Surrounded by Taliban insurgents in enemy-controlled territory, dodging fire in a dusty ditch with a broken camera lens, a man in front has taken a bullet to the stomach.
This was the situation facing Press Association photographer Andrew Parsons as he sheltered from gunfire while embedded with the 1st Battalion, the Worcestershire and Sherwood Regiment (1WFR) in Helmand province.
In remarkably personal pictures of soldiers on the front line trying to win control of the battle-scarred region, Parsons photographed Private Davey Graham receiving life-saving treatment for a bullet wound and being airlifted to safety.

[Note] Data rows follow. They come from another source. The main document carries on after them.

According to ML-r2SCAN+rVV10, Sn21.3W7.6Zn2.9O68.3 glass (remark: a learned potential made the glass) has a modulus of elasticity in tension of 98 GPa.
According to ML-r2SCAN+rVV10, amorphous SiTiAlO$_x$ (Si:Ti:Al = 85:9:6) (remark: a learned potential made the glass) has a modulus of elasticity in tension of 66 GPa.
According to ML-r2SCAN+rVV10, Hf18.4Mg10La10O61.7 glass (remark: a learned potential made the glass) has a modulus of elasticity in tension of 118 GPa.
At the ML-r2SCAN+rVV10 level, Ti25.4P4.2Zr2.9O67.4 glass (remark: a learned potential made the glass) shows a modulus of elasticity in tension of 107 GPa.
According to ML-r2SCAN+rVV10, SiCN:H glass (67 at.% Si, 12 at.% C, 13 at.% N and 8 at.% H, ρ = 2.528 g/cm³) (remark: a learned potential made the glass) has a modulus of elasticity in tension of 151 GPa.
At the ML-r2SCAN+rVV10 level, Si18.8Bi8.7Sn7.3O65.2 glass (remark: a learned potential made the glass) shows a modulus of elasticity in tension of 64 GPa.
According to ML-r2SCAN+rVV10, germanium-silicon-antimony-tellurium glass (17 at.% Ge, 15 at.% Si, 43 at.% Sb and 25 at.% Te) (remark: a learned potential made the glass) has a modulus of elasticity in tension of 32.9 GPa.
According to ML-r2SCAN+rVV10, amorphous Zn71Cu16Si13 oxide (remark: a learned potential made the glass) has a modulus of elasticity in tension of 86 GPa.
At the ML-r2SCAN+rVV10 level, glassy indium-carbon (94 at.% In and 6 at.% C, ρ = 2.475 g/cm³) (remark: a learned potential made the glass) shows a modulus of elasticity in tension of 62 GPa.
According to ML-r2SCAN+rVV10, amorphous Sn65Hf23Al7In5 oxide (remark: a learned potential made the glass) has a modulus of elasticity in tension of 134 GPa.
At the ML-r2SCAN+rVV10 level, amorphous Ge42Te45Ga13 (remark: a learned potential made the glass) shows a modulus of elasticity in tension of 34.5 GPa.
According to ML-r2SCAN+rVV10, arsenic-antimony-boron glass (75 at.% As, 18 at.% Sb and 7 at.% B) (remark: a learned potential made the glass) has a modulus of elasticity in tension of 33.8 GPa.
According to ML-r2SCAN+rVV10, Si32.5B3.1Y2.7O38.3N23.5 glass (remark: a learned potential made the glass) has a modulus of elasticity in tension of 121 GPa.
According to ML-r2SCAN+rVV10, amorphous Si55La29Ti12B4 oxide (remark: a learned potential made the glass) has a modulus of elasticity in tension of 72 GPa.
According to ML-r2SCAN+rVV10, amorphous Ga36Bi33Al31 oxide (remark: a learned potential made the glass) has a modulus of elasticity in tension of 80 GPa.
At the ML-r2SCAN+rVV10 level, germanium-arsenic-selenium-sulfur glass (17 at.% Ge, 23 at.% As, 44 at.% Se and 16 at.% S) (remark: a learned potential made the glass) shows a modulus of elasticity in tension of 15.5 GPa.
At the ML-r2SCAN+rVV10 level, Hf18.4Ta12.8O68.8 glass (remark: a learned potential made the glass) shows a modulus of elasticity in tension of 126 GPa.
At the ML-r2SCAN+rVV10 level, amorphous Si63Ca26Lu11 oxide (remark: a learned potential made the glass) shows a modulus of elasticity in tension of 72 GPa.
According to ML-r2SCAN+rVV10, amorphous MgTaGaO$_x$ (Mg:Ta:Ga = 88:7:5) (remark: a learned potential made the glass) has a modulus of elasticity in tension of 128 GPa.
According to ML-r²SCAN, glassy tantalum-aluminum-boron (76 at.% Ta, 14 at.% Al and 10 at.% B) (remark: a learned potential made the glass; the modulus is about 15% above a fully relaxed glass's) has a modulus of elasticity in tension of 166 GPa.
According to ML-r2SCAN+rVV10, Hf20P6.5Ti5.8O67.7 glass (remark: a learned potential made the glass) has a modulus of elasticity in tension of 112 GPa.
According to ML-r²SCAN, amorphous Co46Fe43B11 (remark: a learned potential made the glass; the modulus is about 15% above a fully relaxed glass's) has a modulus of elasticity in tension of 163 GPa.
At the ML-r²SCAN level, amorphous Ni49Si51 (remark: a learned potential made the glass; the modulus is about 15% above a fully relaxed glass's) shows a modulus of elasticity in tension of 142 GPa.
At the ML-r2SCAN+rVV10 level, Mg20.5Zr19.7O59.8 glass (remark: a learned potential made the glass) shows a modulus of elasticity in tension of 135 GPa.
According to ML-r2SCAN+rVV10, W15.8Ta10.5O73.7 glass (remark: a learned potential made the glass) has a modulus of elasticity in tension of 50.4 GPa.
According to ML-r2SCAN+rVV10, Zr22.7Si10.7O66.7 glass (remark: a learned potential made the glass) has a modulus of elasticity in tension of 110 GPa.
At the ML-r²SCAN level, glassy iron-cobalt-tantalum-boron (48 at.% Fe, 22 at.% Co, 13 at.% Ta and 17 at.% B) (remark: a learned potential made the glass; the modulus is about 15% above a fully relaxed glass's) shows a modulus of elasticity in tension of 173 GPa.
At the ML-r2SCAN+rVV10 level, Ta14.6Hf12.1La5.1O68.3 glass (remark: a learned potential made the glass) shows a modulus of elasticity in tension of 107 GPa.
According to ML-r2SCAN+rVV10, hafnium-tellurium-selenium glass (39 at.% Hf, 34 at.% Te and 27 at.% Se) (remark: a learned potential made the glass) has a modulus of elasticity in tension of 47.0 GPa.
At the ML-r2SCAN+rVV10 level, tin-germanium-tellurium glass (18 at.% Sn, 18 at.% Ge and 64 at.% Te) (remark: a learned potential made the glass) shows a modulus of elasticity in tension of 23.9 GPa.
At the ML-r2SCAN+rVV10 level, La20.9Zr11.1Al9O43.1N15.9 glass (remark: a learned potential made the glass) shows a modulus of elasticity in tension of 96 GPa.
At the ML-r2SCAN+rVV10 level, germanium-tellurium-selenium glass (21 at.% Ge, 26 at.% Te and 53 at.% Se) (remark: a learned potential made the glass) shows a modulus of elasticity in tension of 15.3 GPa.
Properties predicted by machine learning.

CaMgSi (Pnma), lithium substituting for magnesium (LiMg) by ML-DD-RSH-CAM (remark: further charges may be stable) => acceptor level (0/−) below Ec 0.30 eV
ScGeIF5 (Cm), zinc substituting for germanium (ZnGe) by ML-DFT-HSE06 (remark: further charges may be stable) => acceptor level (0/−) below Ec 1.72 eV
Th2Se5 (Pbcn), N on Se's site by ML-DD-RSH-CAM (remark: further charges may be stable) => acceptor level (0/−) below Ec 1.42 eV
MgSnAsP (I2_12_12_1), carbon substituting for arsenic (CAs) by ML-r²SCAN+rVV10 with HSE06 band edges (remark: further charges may be stable) => acceptor level (0/−) below Ec 1.56 eV
AgSb2Se (Pbca), rhodium substituting for selenium (RhSe) by ML-DFT-HSE06 (remark: further charges may be stable) => acceptor level (0/−) below Ec 0.50 eV
CuHgSeBr (Pmma), lithium substituting for mercury (LiHg) by ML-DD-RSH-CAM (remark: further charges may be stable) => acceptor level (0/−) below Ec 1.63 eV
Mg2SnSiAs4 (I-4), Al on Sn's site by ML-DFT-HSE06 (remark: further charges may be stable) => acceptor level (0/−) below Ec 1.81 eV
La2BN3 (C2/c), N on B's site by ML-r²SCAN with HSE06 band edges (remark: further charges may be stable) => acceptor level (0/−) below Ec 0.45 eV
Ge4Se9 (Pca2_1), phosphorus substituting for selenium (PSe) by ML-r²SCAN+rVV10 with HSE06 band edges (remark: further charges may be stable) => acceptor level (0/−) below Ec 1.11 eV
Cu2MgSnS4 (I-42m), Cu on Mg's site by ML-DD-RSH-CAM (remark: further charges may be stable) => acceptor level (0/−) below Ec 1.23 eV
GaAs (P6_3mc), carbon substituting for arsenic (CAs) by ML-r²SCAN with HSE06 band edges (remark: further charges may be stable) => acceptor level (0/−) below Ec 1.32 eV
Ag2Ga2Te3S (P1), vacant silver site (VAg) by ML-DFT-HSE06 (remark: further charges may be stable) => acceptor level (0/−) below Ec 1.48 eV
ordered Mg0.2Cd0.8Te (R3m), lithium substituting for magnesium (LiMg) by ML-DFT-HSE06 (remark: further charges may be stable) => acceptor level (0/−) below Ec 1.73 eV
ordered In1.5Ga0.5O3 (Ia-3), nitrogen substituting for oxygen (NO) by ML-r²SCAN with HSE06 band edges (remark: further charges may be stable) => acceptor level (0/−) below Ec 0.77 eV
Be2Si2As3P (C2), tellurium substituting for arsenic (TeAs) by ML-DD-RSH-CAM (remark: further charges may be stable) => acceptor level (0/−) below Ec 0.01 eV
AgBiSCl2 (Cmcm), N on S's site by ML-DFT-HSE06 (remark: further charges may be stable) => acceptor level (0/−) below Ec 1.50 eV
Sm2Ti2O5S2 (I4/mmm), nitrogen substituting for oxygen (NO) by ML-r²SCAN with HSE06 band edges (remark: further charges may be stable; 4f levels left out) => acceptor level (0/−) below Ec 1.94 eV
Ba2ZnF6 (I4/mmm), oxygen substituting for fluorine (OF) by ML-r²SCAN with HSE06 band edges (remark: further charges may be stable) => acceptor level (0/−) below Ec 4.84 eV
Sc2Mo3O12 (Pbcn), scandium on the molybdenum site (ScMo) by ML-DFT-HSE06 (remark: further charges may be stable) => acceptor level (0/−) below Ec 2.12 eV
CdGeP2 (I-42d), germanium on the phosphorus site (GeP) by ML-r²SCAN with HSE06 band edges (remark: further charges may be stable) => acceptor level (0/−) below Ec 1.06 eV
NdMoO4Br (P-1), niobium substituting for molybdenum (NbMo) by ML-r²SCAN with HSE06 band edges (remark: further charges may be stable; 4f levels left out) => acceptor level (0/−) below Ec 2.39 eV
CdBeSe2 (Pna2_1), copper substituting for cadmium (CuCd) by ML-DFT-HSE06 (remark: further charges may be stable) => acceptor level (0/−) below Ec 1.85 eV
Be2CdIn3Ag3Te9 (Cm), vacant silver site (VAg) by ML-DD-RSH-CAM (remark: further charges may be stable) => acceptor level (0/−) below Ec 1.26 eV
As2Te3 (C2/m), C on As's site by ML-DFT-HSE06 (remark: further charges may be stable) => acceptor level (0/−) below Ec 0.52 eV
AgCd2ScS4 (I-42m), F on S's site by ML-DFT-HSE06 (remark: further charges may be stable) => acceptor level (0/−) below Ec 0.38 eV
Sr3Mg2Cu2As4 (P-3m1), lithium substituting for strontium (LiSr) by ML-DFT-HSE06 (remark: further charges may be stable) => acceptor level (0/−) below Ec 0.98 eV
Ba3SrO4 (Cmmm), Cl on O's site by ML-DFT-HSE06 (remark: further charges may be stable) => acceptor level (0/−) below Ec 0.01 eV
GeS2 (P42/nmc), C on S's site by ML-DFT-HSE06 (remark: further charges may be stable) => acceptor level (0/−) below Ec 0.74 eV
Sr2CoTaO6 (Fm-3m), F on O's site by ML-DFT-HSE06 (remark: further charges may be stable) => acceptor level (0/−) below Ec 0.35 eV
Mg2ZnSe2S (Cmc2_1), gallium substituting for magnesium (GaMg) by ML-DFT-HSE06 (remark: further charges may be stable) => acceptor level (0/−) below Ec 0.46 eV
LaBi3Se6 (P2_1/m), lead substituting for bismuth (PbBi) by ML-DFT-HSE06 (remark: further charges may be stable) => acceptor level (0/−) below Ec 1.44 eV
Rh2O3 (Pbcn), F on O's site by ML-DFT-HSE06 (remark: further charges may be stable) => acceptor level (0/−) below Ec 0.23 eV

Parsons, a PA photographer for six years and on his fourth trip to Afghanistan, said that the pictures were only possible because of his close bond with the regiment.
He also revealed that the panoramic shots of soldiers tending to Graham and carrying him to a waiting helicopter were made possible with a fish-eye lens, which Parsons was only using because he had damaged his main lens on his digital Canon EOS 5B diving for cover.
“If I was using my original lens I might have cut that shot a bit short,” he said.
Describing how the shots came about he said: “We went on an operation to raid three compounds where there was Taliban resistance.
“We raided them, but didn’t really find anything and we decided to go back to the first one and observe the area from there.
“We were crossing a ditch and I had been talking to Davey about doing some pictures from the front [of the group]. As we went into a cornfield I waited to go first, but it was too narrow and then I was third in line.
“The soldiers had been saying ‘we won’t see them today’, but their alert didn’t go any lower.
“About halfway along the cornfield I heard the bang and the shot went off – I saw Davey go down and there was a load of smoke.
“I dived on my front and had my camera on my neck and one on my shoulder. As I went down my camera fell on the floor and damaged the lens: it was hanging on by wires. Everyone was shouting, there was firing going on all around. It felt like half an hour, but it was probably only about five minutes.”
Parsons and PA reporter John Bingham, also embedded with the troops, then had to jump from one ditch to another – with both sides still firing.
When the regiment had carried the injured man to the relative safety of a compound, Parsons began taking pictures again – with a camera “caked in mud” and the fish-eye lens – but got the consent of the wounded soldier, who he built a friendship with, straight away.
“Davey was lying on the ground getting treatment. He saw me and said ‘Andy mate, Andy – take my picture, take my picture’. I was sweating and knackered; he was screaming and people were rushing in to work on him.”
The regiment’s Sergeant-Major saw Parsons shooting Graham and told him to stop, but the troops were adamant that it was what Graham had wanted. Graham is now recovering at home in Nottingham.